On Monday, Ellison’s Paramount SkyDance made a hostile takeover bid for WBD, claiming its all-cash offer “provides shareholders $18 billion more in cash than the Netflix consideration.” And crucially, Ellison’s new entertainment company said its deal would face significantly less antitrust scrutiny.

The Big Picture

As Hollywood itself has warned us in countless plotlines: Be careful what you wish for. To coerce WBD into a sale, Paramount submitted an initial, unsolicited bid in October valued at around $20 per share, according to Reuters sources. Instead, the aggressive move kicked off a bidding war, and now Paramount is throwing a Hail Mary at $30 per share.

The straight-to-shareholders pitch rests in part on the argument that a Paramount takeover is more appealing to an audience in Washington, DC. Netflix leads the subscription streaming market with more than 300 million subscribers, while WBD’s HBO Max sits behind Amazon and Disney’s offerings with around 130 million subscribers, and Paramount+ has around 79 million subscribers. Paramount is arguing that Netflix would unfairly control the streaming market with WBD in tow, a sentiment seemingly shared by President Trump.

For now, WBD and Netflix are expected to say their deal should pass antitrust muster, if only everyone looks at the bigger picture:

  • Netflix is expected to argue that the market-share point is overstated, given that 75% of HBO Max’s 130 million subscribers already subscribe to Netflix, according to reporting from Bloomberg. Co-CEO Ted Sarandos on Monday also promised that Warner Bros. TV will continue to produce and sell shows to rival distributors, something Netflix has never done.
  • The company may also argue that its WBD acquisition wouldn’t make it the dominant player in the streaming market but rather a better competitor in a much larger market currently led by YouTube. Per Nielsen, YouTube accounted for nearly 13% of all streaming engagement in October, compared with 8% for Netflix, 2.1% for Paramount and 1.3% for WBD.
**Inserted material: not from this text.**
Calculated properties

Calculations on Ta4Cr3 in P6/mmm with PBEsol yield an electronic DOS in a window of about ±0.4 eV centered on the Fermi energy of 0.848 states/eV per atom.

History Lesson: For longtime Warner Bros veterans, the saga must feel as familiar as the story beats in the umpteenth Batman reboot. Way back in 2000, the company known as Time Warner sold itself to AOL for $180 billion — a deal that started with the threat of a hostile takeover by AOL. Even the presidential concerns are familiar. In 2019, during Trump 1.0, POTUS ordered his Department of Justice to oppose AT&T’s acquisition of the company then known as Time Warner … only for the DOJ to lose its case in federal court. The lesson here? Should Ellison fail today, just wait. Another shot will come.